For many years the rehabilitation possibilities of the dam focused on the control of phosphate at point source discharges, which was seen as the only solution."


Key to Rehabilitation

The challenge is to reduce the amount of fertilising chemicals, particularly phosphorus, from entering the dam. It is also important to manage the unavoidable quantity of phosphorus in such a way that it does not disturb the natural processes in the dam.

Although the dam is located in Madibeng Local Municipality, it is the activities upstream in Gauteng that largely cause pollution entering into Hartbeespoort Dam. The local authorities of Tshwane, Johannesburg and Mogale must carry significant responsibility for the quality of the water.

Metsi a me

The rehabilitation programme at the dam - Metsi a me - continues to work towards the long term objectives.
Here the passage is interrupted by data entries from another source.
Calculated properties

Ag₂Al₂SSe₃ (space group C2) by derived from a search for surface states (r2SCAN+rVV10) (remark: may differ on a face or cut of like energy) => surface-to-bulk band gap ratio (semilocal DFT) 90 %
CuMgZn (space group Imma), (121) facet by r²SCAN => work function Φ 4.10 eV
Ba3PdBi2 (space group Pnma), (101) surface by r2SCAN+rVV10 => surface energy γ 0.51 J/m^2
CuSi₃Y₂ (space group Fmmm) by r²SCAN => ρ_calc 4.83 g/cm^3, energy relative to competing phases -44 meV/atom, cohesion energy 5.16 eV atom⁻¹, total density of states (TDOS) at EF 0.26 per eV per atom
Cu2BeGeS4 (space group I-4), (110) surface by r²SCAN => surface energy γ 0.98 J/m^2
AuMn₇N₂ (space group P4/mmm) by r²SCAN => ρ_calc 7.91 g/cm^3, energy relative to competing phases -8 meV/atom, cohesion energy 3.97 eV atom⁻¹, total density of states (TDOS) at EF 0.28 per eV per atom
CoGa₅Sc (space group P4/mmm) by r²SCAN => elastic shear modulus 60 GPa, elastic modulus 152 GPa
O₂Sn₃Sr₉ (space group P3̄m1) by r²SCAN => elastic shear modulus 32 GPa, elastic modulus 76 GPa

On 16 August 2010 a pilot project commenced, testing the long term removal of sediments from the Crocodile river inlet. The removal of sediment is a vital action in the rehabilitation programme.

Pollution is trapped in the sediments, and when disturbed, is released as an additional nutrient load into the water of the Dam.

The dredging operation will extract small quantities of sediment at three locations in the Crocodile River and the dam. The dredged material is contained into specially developed ponds on the properties of Roos se Oord and Oberon.

An Information Communication Knowledge Centre at the dam wall opened on 4 December 2010. The Centre offers information about algae and hyacinth harvesting, litter and debris removal, vermiculture (an important element in processing the "waste" from the dam), and re-establishment of indigenous vegetation.

Inter-provincial forum

A North West/Gauteng Interprovincial Forum compromising of various stakeholders, including the Magaliesberg Biosphere Project Steering Committee, must meet at least twice a year.  That is, the representatives of those departments and projects concerned with Planning within the Magaliesberg region and the catchment area of the Hartbeespoort Dam.

The identified stakeholders also include the MECs for environmental affairs in the two provinces, the municpal managers (Johannesburg, Tshwane, Mogale, West Rand District, Bojanala District, Ekurhuleni, Randfonteina and Rustenburg), Rand Water, the Cradle Management Authority, and senior officials from the departments of Water Affairs, Environmental Affairs and Minerals.